I wouldn’t make an issue of it. Leave it to the guests that book his property.
I always find those photos so weird. One guy in the southwestern US, with a bunch of listings, has an attractive woman in almost every photo in his galleries. Maybe it’s his wife, or maybe a model, but I find it strange.
There’s a listing in my area that has pictures of (I assume is his wife) but none of the shots show her face. I don’t think this would make a listing more attractive, if anything, it just makes it odd. Plus he has close up pictures of the spice rack, chair, bike, etc. The whole gallery seems odd to me.
Nice herb poster. I like photo galleries that show something out of the ordinary. I have several things in my veggie garden I tell the guests to help themselves to.
Don’t waste your time trying to do anything about it. If his guests object to his misleading ad it will catch up to him. If it doesn’t maybe time to put some stream and spring pictures in your listing too.
I’ve printed this poster and laminated it and it is glued up on the inside door of one of the above-counter kitchen cupboards. I get the sense that even guests who never avail themselves like the idea of staying in a place where they could if they wanted to.
Also – if we have guests with young children during raspberry season, we take the kids out and – after a short tutorial about “only pick the ripe ones” – let them U-pick enough for the family to have a big serving of raspberries & ice cream. Most of our guests are from large Asian cities and live in urban towers at home, and kids have never been to a farm – or a backyard raspberry patch, (Always gets a glowing mention in reviews when it happens)
There’s no need to be. As @Rolf says, the place will soon get crap reviews and be out of business in no time.
I have seen countless rubbish places near me advertise misleading stuff and of those, NOT ONE is still in business.
A place directly opposite one of our rentals had in the listing “a 15-minute stroll to the beach”, for example. It’s thirty minutes walking quite briskly.
A rental directly next door had ‘waterfront apartment with water views’. One of their guests pointed out to me that the only place you could see the water from was if you were sitting on the loo. And that although strictly speaking the building is waterfront, the apartment isn’t.
I have once reported a listing, in the building next to me, because they had copied my text word for word. This was to such an extent that they hadn’t even edited the word ‘apartment’ yet they were offering a private room.

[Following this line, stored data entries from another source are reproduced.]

DFT results

1. ThCr2Si2-type SrPd2Sb2: MACE-MPA-0 (machine-learned potential) volume per atom 24.3 Å³ per atom
2. Y5Ni15B4 (#123): DFT (PBE) volume per atom 13.0 Å³ per atom
3. Hf3ZrTi2N6 (#2), -0.8% biaxial strain in the (001) plane: DFT (PBEsol) (remark: doubtful: it relaxed to a cell whose proportions differ from the given one's by over 8%) volume per atom 10.7 Å³ per atom
4. Ni2PtPd (#139): EAM (force field) volume per atom 12.8 Å³ per atom
5. ordered PbHgS1.75Se0.25 (#8): PET-OMat-S (machine-learned potential) volume per atom 31.0 Å³ per atom
6. ordered GeS0.2Se0.4Te0.4 (#8), -3% biaxial strain in the (001) plane: DFT-LDA volume per atom 22.4 Å³ per atom
7. BaCdSn2O6 (#146): MACE-MPA-0 (machine-learned potential) volume per atom 15.0 Å³ per atom
8. ordered ScGa0.5Al0.5O3 (#146): SevenNet-0+D3(BJ) (machine-learned potential) volume per atom 10.5 Å³ per atom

Simulation summary

According to r2SCAN, the (100) Mn₂Be surface in I4/mcm has a surface energy of 2.39 J/m². According to r2SCAN+rVV10, Zn₃SnO in Pm3̄m has a net moment of 0.00 μB per atom. According to HSE06, Y4N2Se2S in C2/m has a calculated band gap of 2.38 eV. At the r2SCAN level, InThMo₂N₅ in Pm shows a calculated band gap of 0.00 eV. At the r2SCAN+rVV10 level, Nb₃As₄ in I4̄3d shows a volume of 17.3 Å³ per atom. According to r2SCAN+rVV10, InCr₂BS₆ in P2₁/m has an energy of formation of -0.73 eV per atom. At the r2SCAN level, Ni3BeSi4 in R-3m shows a net moment of 0.00 μB per atom. At the r2SCAN level, FePd₃Ga₄ in R3 shows a volume of 14.5 Å³ per atom. According to r2SCAN+rVV10, Au₄S in P4̄3m has an energy of formation of 0.04 eV per atom. At the r2SCAN level, epsilon-Fe₃Ge shows a volume of 12.3 Å³ per atom. Experimentally, it has a volume of 12.21 Å³/atom (diffraction). At the r2SCAN level, CeTiGe₂ in P2₁/c shows a density of 6.75 g/cm³, an energy above competing phases of 28 meV/atom, a cohesive energy of 4.87 eV/atom and a states at Fermi level of 0.71 per eV per atom. According to r2SCAN+rVV10, LaBiO₂ in P1̄ has a density of 7.43 g/cm³, an energy above competing phases of 136 meV/atom and a cohesive energy of 5.62 eV/atom. According to r2SCAN, Cu₂RhO₂F in P3̄m1 has a net moment of 0.00 μB per atom. At the r2SCAN+rVV10 level, zinc-blende scandium monophosphide shows an energy of formation of -1.13 eV per atom. Experiment gives ScP (Fm-3m) a formation enthalpy of -343 kJ/mol, or -1.78 eV/atom (298 K, Knudsen effusion at 1767-2209 K). According to r2SCAN, barium dicarbide (BaC₂) in Cmmm has a calculated band gap of 1.07 eV. According to r2SCAN, millerite (NiS) in R3m has a density of 5.43 g/cm³, an energy above competing phases of 32 meV/atom, a cohesive energy of 4.26 eV/atom and a states at Fermi level of 0.38 per eV per atom. As measured, it has a density of 5.5 g/cm³ (millerite, given as specific gravity) and a cohesive energy of 4.12 eV per atom (millerite). According to r2SCAN, Ti2NiB3 in Cmcm has a net moment of 0.00 μB per atom. According to r2SCAN, K8Os3Nb5O24 in I4/mmm has a volume of 12.4 Å³ per atom. According to r2SCAN, Fe₄Al₅ in P4/m has a largest atomic moment of 2.18 μB, a magnetisation of 0.00 T, a size of the spin polarisation at Fermi level of 0.00 % and a lead of parallel spins over the best other order of -75 meV per magnetic atom. According to r2SCAN, TcMn₂C in Cmcm has an energy of formation of 0.02 eV per atom. At the r2SCAN+rVV10 level, Bi₃SbTe₄Se₂ in R3̄m shows a calculated least direct gap of 0.40 eV. According to r2SCAN, Zn2Al2O5 in C2/m has a density of 5.16 g/cm³, an energy above competing phases of 104 meV/atom and a cohesive energy of 5.22 eV/atom. At the r2SCAN+rVV10 level, the (311) surface of CuV2S4 in Fd-3m shows a surface energy of 0.77 J/m². According to r2SCAN+DMFT at 600 K with a fixed double counting, paramagnetic, LaFeZn₂Ga₄ in P4̄m2 (double counting: fixed, bands: r2scan, kelvin: 600) has a paramagnet's gap by DMFT of 0.0 eV, a paramagnet's largest lasting local moment along one axis by DMFT of 1.89 μB and a largest instantaneous local moment along one axis by DMFT of 2.24 μB.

Calculations on V_{O}× (site 3 of 4) in SiGe₃O₈ (C2) (24-atom supercell, referenced to the pure elements) with PBEsol yield a defect formation enthalpy ΔHf of 3.12 eV.
With MACE-MPA-0 (machine-learned potential), we obtain for V_{Te}× in MgZn₃S₃Te (P3m1) (32-atom supercell, referenced to the pure elements) a defect formation enthalpy ΔHf of 2.45 eV.
Calculations on V_{Si}× in SnSi₃C₄ (P4̄3m) (32-atom supercell, referenced to the pure elements) with SCAN (remark: doubtful: it includes the strain energy of another functional's geometry) yield a defect formation enthalpy ΔHf of 7.55 eV.
Calculations on V_{Se}× (site 2 of 3) in Mo₂SSe₃ (P6̄m2) (36-atom supercell, referenced to the pure elements) with MACE-MPA-0+D3(BJ) (machine-learned potential) yield a defect formation enthalpy ΔHf of 2.74 eV.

Computed values

compound & symmetry & case & functional & K_0 [GPa] & expt. \\
\hline
BaI2 & Fm-3m, #225 & - & PET-MAD-S 1.6 (machine-learned potential) & 21 & - \\
cubic Na3PSe4 & I-43m & - & DFT-LDA & 28 & - \\
ZrCu2Al & Fm-3m, #225 & in the ZrCu2Cd lattice & MACE-MPA-0 (machine-learned potential) & 91 & - \\
B1 YN & - & - & DFT (PBEsol) & 172 & - \\
Cd2PbP2 & P-4m2, #115 & in the Mg2PbP2 lattice & PET-MAD-S 1.6 (machine-learned potential) & 75 & - \\
B2 YZn & Pm-3m, #221 & - & DFT (PBE) & 60 & bulk modulus 64.2 GPa (single crystal, from single-crystal elastic constants) \\
Ba3ZrSn2O9 & Cmmm & - & rigid-ion Morse (force field) & 162 & - \\
NbAs & I41md, #109 & - & DFT (PBE) & 161 & bulk modulus 180 GPa (tetragonal, high-pressure XRD) \\
ZrSSe & P3m1, #156 & - & PBE+D3(BJ) & 38 & - \\
In2GaN3 & P3m1 & - & r2SCAN meta-GGA & 152 & - \\
NbSn3S6Se2 & Cm, #8 & - & MACE-MPA-0 (machine-learned potential) & 34 & - \\
Pd3Pt & Pm-3m, #221 & in the Fe3Pt lattice & DFT (PBE) & 425 & - \\
ordered InP0.2As0.8 & Cm, #8 & - & GFN1-xTB (tight binding) & 55 & - \\
Zr2RuN3 & P-3m1 & - & PET-OMat-S (machine-learned potential) & 262 & - \\
Na2BaNBr & P4/mmm & - & PET-OMat-S (machine-learned potential) & 28 & - \\
SMoO6 & P4/mmm, #123 & - & MACE-MPA-0 (machine-learned potential) & 186 & - \\
WVGe2Si2 & P4mm, #99 & - & MACE-MPA-0 (machine-learned potential) & 168 & - \\
Zr3GeO8 & R-3m, #166 & - & rigid-ion Morse (force field) & 293 & - \\
HgS & P63mc, #186 & input structure: variant 2 in space group P63mc & PET-OMat-S (machine-learned potential) & 48 & HgS (P3221): bulk modulus 19.4 GPa (powder, high-pressure X-ray diffraction to 20 GPa) \\
MgZnIn4O8 & F-43m, #216 & - & SevenNet-0 (machine-learned potential) & 131 & - \\
NiIn2 & Fm-3m, #225 & - & PET-OMat-S (machine-learned potential) & 74 & - \\
Ni2ZnPb & Fm-3m & - & DFT (PBEsol) & 130 & - \\
NbTa3Si4 & Pmm2 & - & PET-OMAD-S (machine-learned potential) & 178 & - \\
HfSe2 & P21/c, #14 & - & PBE+D3(BJ) & 63 & - \\
Fe2Co3PtNi2 & Pmmm, #47 & - & PET-OMat-S (machine-learned potential) & 180 & - \\
Mg3Cd3SeTe5 & P3m1, #156 & - & PET-MAD-S 1.6 (machine-learned potential) & 37 & - \\
Ba2TiSnO6 & Fm-3m & - & SevenNet-l3i5 (machine-learned potential) & 150 & - \\
α-W & - & - & DFT (PBE) & 304 & bulk modulus 323.2 GPa (bcc) \\
Hf2PtNiSi2 & P21/m, #11 & - & MACE-MPA-0 (machine-learned potential) & 187 & - \\
fcc Ag & - & - & DFT (PBE) & 88 & bulk modulus 101.2 GPa (single crystal, from literature single-crystal elastic constants) \\
ordered Ge0.5Si0.5O2 & Cmmm, #65 & - & PET-MAD-S 1.6 (machine-learned potential) & 267 & - \\
In3PAs2 & C222, #21 & - & GFN1-xTB (tight binding) & 58 & - \\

Task: estimate the DFT (PBEsol) result for tetragonal ordered MnSe₀.₅Te₀.₅ (P4̄m2, tetragonal) (remark: not the ground state).
Answer: density of states within about 0.2 eV of the Fermi level 0.536 states/eV per atom, mean Fermi velocity 2.327 10⁵ m/s, spin polarisation near the Fermi level -36.72 % and largest spin moment on one atom 4.251 μB

Q: What does DFT (PBE) give for SnGe (Imm2) (+1% biaxial strain in the (010) plane) (remark: doubtful)?
A: The density of states within about 0.2 eV of the Fermi level is 0.142 states/eV per atom.

Task: estimate the DFT (PBEsol) result for orthorhombic CdMgSSe (Pmm2, orthorhombic) (-2% (001) biaxial strain) (remark: without LO-TO splitting).
Answer: highest zone-center phonon 334 cm-1

Task: estimate the DFT (PBE) result for SnCoO2 (Pmmm) (remark: doubtful).
Answer: density of states within about 0.4 eV of the Fermi level 0.662 states/eV per atom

DFT results

When a (100) thin film of Ti2ZnAl3 (slab thickness of about 8 Å, indexed in the ordered cell, Al atoms nearest the surface replaced with In) is calculated with DFT (PBEsol), the mean distance to the nearest neighbour is 2.734 Å, the height between the outermost atoms is 6.671 Å and the distance from a replaced site to the nearest atom of the rest of the film is 2.829 Å.
We ran r2SCAN meta-GGA on the (110) surface of MgRh2Al (space group P4/mmm) (10.6 Å film) and found that its mean distance to the nearest neighbour is 2.561 Å, its distance between the film's outermost nuclei is 8.799 Å and its shortest distance between two atoms is 2.510 Å.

| compound | space group | system | functional | remark | result | observed |
|---|---|---|---|---|---|---|
| potassium gold bromide KAuBr2 | P-3m1 | - | PBE | without LO-TO splitting | top optical phonon 132 cm-1 | - |
| Au-Cu compound AuCu3 | R-3m | - | EAM (force field) | - | volume 13.5 Å³/atom | AuCu3 (Pm-3m): volume 13.08 Å³/atom (diffraction) |
| titanium tantalum oxide TiTaO4 | I-4m2 | - | MACE-MPA-0 (machine-learned potential) | - | bulk modulus 124 GPa | - |
| t-zirconium(IV) oxide | - | ε = +2% along [100], all other strain components zero | PBEsol | - | static permittivity 123.2 | unstrained ZrO2 (tetragonal, P42/nmc): static permittivity 26 (ceramic, 298 K, at 100 kHz) |
| Ge2ZrHfO6 | Pmm2 | - | PBEsol | - | volume 13.6 Å³/atom | - |
| CoNi2Cu | P2/m | - | optB88-vdW | - | density of states within about 0.2 eV of the Fermi level 1.300 states/eV per atom; mean Fermi velocity 2.370 10⁵ m/s; spin polarisation near the Fermi level -71.42 %; largest spin moment on one atom 1.585 μB | - |
| lutetium bismuth gallium oxide LuBiGa2O6 | P-3m1 | - | PBE | doubtful: it includes the strain energy of another functional's geometry | energy of formation -2.14 eV/atom | - |
| potassium gold bromide KAu2Br3 | Cmcm | - | HSE06@PBE | - | theoretical band gap 3.49 eV | - |
| SiGe | F-43m | with the lattice vectors of SiSn | GFN1-xTB (tight binding) | - | bulk modulus 61 GPa | - |
| WMoV2O8 | Cmmm | - | LDA | - | energy of formation -2.56 eV/atom | - |
| lithium oxide LiO8 | C2/m | (001) plane strained biaxially by +1% | rev-vdW-DF2 | - | density of states within about 0.2 eV of the Fermi level 0.382 states/eV per atom; energy relative to the unstrained cell 0.697 meV/atom; mean in-plane stress, positive in tension 0.979 GPa | - |
| scandium indium oxide ScInO3 | R-3 | (0001) plane strained biaxially by +1%, remaining dimensions unchanged | PBEsol | - | lowest optical phonon at the zone centre (negative if imaginary) 124.5 cm⁻¹; mean electronic relative permittivity 4.468; long-wavelength refractive index (mean over directions) 2.114; birefringence (extraordinary less ordinary index) -0.168 | - |
| hafnium titanate | P-4m2 | - | PBEsol | doubtful: it includes the strain energy of another functional's geometry | energy of formation -3.20 eV/atom | HfTiO4 (orthorhombic alpha-PbO2 type, disordered, Pbcn): formation enthalpy -2034 kJ/mol (powder, 298 K, oxide-melt solution calorimetry with tabulated oxide enthalpies) |
| EuFeCo3C | P6/mmm | - | PBE+U | - | net moment 0.36 μB/atom | - |
| willemite-II Si3N4 | I-43d | +2.4% biaxial strain in the (111) plane, other dimensions held | GFN1-xTB (tight binding) | doubtful | hole mass (harmonic mean over directions) 2.447 m_e | - |
| cadmium zinc oxide CdZnO2 | P3m1 | (0001) plane strained biaxially by -2.25%, remaining dimensions unchanged | PBEsol | - | lowest optical phonon at the zone centre (negative if imaginary) 51.31 cm⁻¹ | - |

| Compound | Space group | System | measured | Method | Remark | Result |
|---|---|---|---|---|---|---|
| In2GaAlAs2P2 | P1, No. 1 | neutral missing phosphorus atom (VP) (next to 1 Al, 2 Ga and 1 In), supercell of 32 atoms | - | PBEsol | - | mean outward shift of the defect site's first shell of neighbours -0.092 Å; largest shift of a host atom 0.828 Å |
| ordered InSe0.5S0.5 | - | arsenic replacing selenium (AsSe) in a sheet, 1 in every 8 substituted | - | WC | - | electron affinity 5.53 eV |
| B2 CsI(110) slab | - | film 13.2 angstroms in thickness | bulk CsI (Pm-3m): band gap 6.2 eV | PBE | - | calculated smallest direct gap 3.356 eV |
| beta-Si3N4 | - | aluminum replacing silicon (AlSi), 1 in every 12 substituted | - | PBEsol | - | lattice constant a 7.671 Å; lattice constant c 2.924 Å; mean distance from the doped site to its 4 nearest neighbours 1.833 Å; change in volume per atom 1.611 % |
| Al4Ga2As3I3 | Cm, No. 8 | - | - | LDA | - | density of states within about 0.4 eV of the Fermi level 0.249 states/eV per atom |
| Pb3S2Se | I4/mmm | (110) surface, 9.0 Å film | - | PBEsol | - | electron affinity 3.62 eV |
| Mo3Se4 | R-3m, No. 166 | - | Mo3Se4 (R-3): volume 21.06 Å³/atom (diffraction) | PBE+D3(BJ) | - | volume 17.6 Å³ per atom |
| NbAs(100) slab | I4_1md, No. 109 | film 3.4 angstroms in thickness | bulk NbAs (I41md): band gap 0 eV (metallic, no gap) | HSE06 | - | calculated band gap 0.17 eV |
| MgAl3 | Cmmm | neutral Mg vacancy, 32-atom cell | - | PBE | - | density of states within about 0.4 eV of the Fermi level 0.375 states/eV per atom |
| CdGa4As4Se(11-20) slab | R3m, No. 160 | film 6.2 angstroms in thickness | - | MACE-MPA-0 (machine-learned potential) | - | surface energy 0.49 J/m² |
| BN | Fmm2, No. 42 | 2D slab, 2 monolayers | - | r2SCAN | - | ionization energy 5.97 eV |
| GaAlAsSb | Pm, No. 6 | germanium replacing gallium (GeGa) (site 2 of 2), 12.5% Ge doping | - | PBE+D3(BJ) | - | calculated gap between filled and empty levels 0.000 eV |
| AgCuAl2O4(11-20) slab | P-6m2, No. 187 | film 4.4 angstroms in thickness | - | PBE | - | ionization energy 4.59 eV |
| PtAg | P-6m2, No. 187 | nickel replacing platinum (NiPt), 5.56% Ni doping | - | PBE | - | lattice constant a 2.797 Å; lattice constant c 4.822 Å; mean distance from the doped site to its 12 nearest neighbours 2.820 Å; change in volume per atom -0.765 % |
| AlB2-type MoB2(11-20) slab | - | film 7.5 angstroms in thickness | - | vdW-DF-cx | - | density of states within about 0.2 eV of the Fermi level 0.681 states/eV per atom |
| B2 TiRu | Pm-3m | - | formation enthalpy -0.798 eV per atom (by calorimetry) | LDA | doubtful: it includes the strain energy of another functional's geometry | formation energy -0.72 eV per atom |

{"formula": "ZrGe2O6", "sg": "P-31m, no. 162", "xc": "r²SCAN", "heat of formation [eV per atom]": -2.44}
{"formula": "AlCuNi2", "sg": "P4/mmm, no. 123", "xc": "SevenNet-l3i5 (machine-learned potential)", "heat of formation [eV per atom]": -0.41, "experiment": "AlCuNi2 (alloy, Pm-3m): formation enthalpy -155.6 kJ/mol (high-temperature direct reaction calorimetry)"}
{"formula": "Al3AgCu2", "sg": "P4/mmm, no. 123", "xc": "r²SCAN+rVV10", "heat of formation [eV per atom]": -0.10}
{"formula": "Cd3Zn4S7", "sg": "R3m", "xc": "mBEEF", "remark": "doubtful: it includes the strain energy of another functional's geometry", "heat of formation [eV per atom]": -0.80}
DFT results

Q: What does PBEsol give for HfSiCSn [P3m1]?
A: The heat of formation is 0.50 eV atom⁻¹.

Q: What does HSE06 give for Cs3Cd2Cl7 [I4/mmm]?
A: The heat of formation is -1.72 eV atom⁻¹.

Task: estimate the LDA result for Sn2AsI [R-3m] (remark: doubtful: it includes the strain energy of another functional's geometry).
Answer: heat of formation -0.30 eV atom⁻¹

Q: What does SevenNet-l3i5 (machine-learned potential) give for Cd4SSe2Te [R3m]?
A: The heat of formation is -0.42 eV atom⁻¹.

Q: What does SevenNet-0 (machine-learned potential) give for LaAuAs [P3m1] (remark: doubtful)?
A: The heat of formation is -1.11 eV atom⁻¹.

Q: What does HSE06 give for Hf₂VMo₂ [R3̄m]?
A: The heat of formation is 0.13 eV atom⁻¹.

Q: What does PET-OMat-S+D3(BJ) (machine-learned potential) give for AuPSe₄ [P1̄]?
A: The heat of formation is 0.02 eV atom⁻¹.

Task: estimate the r2SCAN result for Bi₈Pd₃Rh [C2/m].
Answer: heat of formation -0.15 eV atom⁻¹

Task: estimate the r2SCAN result for Al₃PAs₂ [Imm2].
Answer: heat of formation -0.67 eV atom⁻¹

Q: What does LDA give for CaSc₂O₄ [Fd3̄m] (remark: doubtful: it includes the strain energy of another functional's geometry)?
A: The heat of formation is -3.76 eV atom⁻¹.

Q: What does PBEsol give for TaPd [P4/nmm]?
A: The heat of formation is -0.38 eV atom⁻¹.

Q: What does r2SCAN give for Sr₄SbPBr₂ [I4̄m2]?
A: The heat of formation is -1.81 eV atom⁻¹.

Q: What does r2SCAN give for LaPtP [P-6m2]?
A: The heat of formation is -1.55 eV atom⁻¹.

Q: What does r2SCAN give for Ca₂Al₂O₅ [Fmmm]?
A: The heat of formation is -3.28 eV atom⁻¹.
Experimentally, Ca2Al2O5 (phase not stated) has a formation enthalpy of -704 kcal/mol (298 K).

Q: What does r2SCAN give for LiTlHfF₆ [P312]?
A: The heat of formation is -3.41 eV atom⁻¹.

Q: What does LAK give for Mg4BiSbN6 [Cm] (remark: doubtful: it includes the strain energy of another functional's geometry)?
A: The heat of formation is -0.38 eV atom⁻¹.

Was anything done about that? Did they change it?
i reported it to Airbnb and I can’t remember whether they responded but the listing was removed shortly afterwards.
I had someone largely copy my listing wording when it was shared home. I wrote the offender directly, via Airbnb. He denied doing it, but changed the wording a bit more. I can’t recall if I reported to Airbnb but regardless, he didn’t last long. The only reason I even noticed was because back then I checked my competition regularly. There were only a handful of us in this part of town so it stuck out to me. I think I posted about it here at the time.
It would really irritate me if someone did that to me. I don’t hardly ever check out the competition, so for all I know, maybe someone has.
And how lame is that, that a host would copy and paste another host’s wording, instead of coming up with their own.
Now those folks could just use AI to write their description, no need to copy someone else’s.